This study from Professor Daryl Bem at Cornell University certainly is interesting, but what’s even more interesting is the scientific establishment doesn’t seem to be bashing his work. Check out it for yourself. Ben Goertzel writes on h+ magazine:
According to today’s conventional scientific wisdom, time flows strictly forward — from the past to the future through the present. We can remember the past, and we can predict the future based on the past (albeit imperfectly) — but we can’t perceive the future.
But if the recent data from the lab of Prof. Daryl Bem at Cornell University is correct, conventional scientific wisdom may need some corrections on this particular point.

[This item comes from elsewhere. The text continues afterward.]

Computed values

We ran transition-state theory on HSE06-D3(BJ)//r2SCAN+rVV10 on the reaction MoOCl4 → MoOCl4* (with its Mo=O added across a bond of the surface's Si, which opens) on amorphous SiO2 after drying, with exposed, strained Si and a free OH coverage of 1.4 per nm² (10 Pa gas pressure, 1.45 nm² cell) (remark: r2SCAN+rVV10 missed its lab check on sticking probabilities; one patch of a glass that a learned potential made; the product can fall back, so it assumes a further step that takes 1 s; the slab has a lower form; with estimated vibrations) and found that its log10(r_net / s⁻¹) per site at 150 °C, competing reactions neglected is 2.0, its log10(r_net / s⁻¹) per site at 250 °C, competing reactions neglected is -0.9, its log10(r_net / s⁻¹) per site at 350 °C, competing reactions neglected is -2.9 and its log10(r_net / s⁻¹) per site at 450 °C, competing reactions neglected is -4.4.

In a research paper titled “Feeling the Future,” recently accepted for Journal of Personality and Social Psychology, Bem presents some rather compelling empirical evidence that in some cases — and with weak but highly statistically significant accuracy – many human beings can directly perceive the future. Not just predict it based on the past.
A pre-publication copy of Bem’s paper is available on his website, and it should appear on the journal’s website shortly. The article is already attracting considerable attention, including a piece in Psychology Today. Also, Bem reports that he has already received hundreds of requests
for “replication packages” — documentation and software allowing others to repeat the experiments he did. If you want to try to replicate the work yourself, replication packages for some of the experiments are already available at http://dbem.ws/psistuff
If Bem’s results are indeed replicated, this will shock some scientists, but many others will say “I told you so.” A 2002 survey by the US National Science Foundation shows that 60% of adult Americans agree that some individuals possess psychic powers. The percentage of scientists holding such opinions is much lower — but there is a small community of scientists, such as Dr. Bem, working to reconcile popular intuitions about paranormal phenomena with the scientific method and world-view.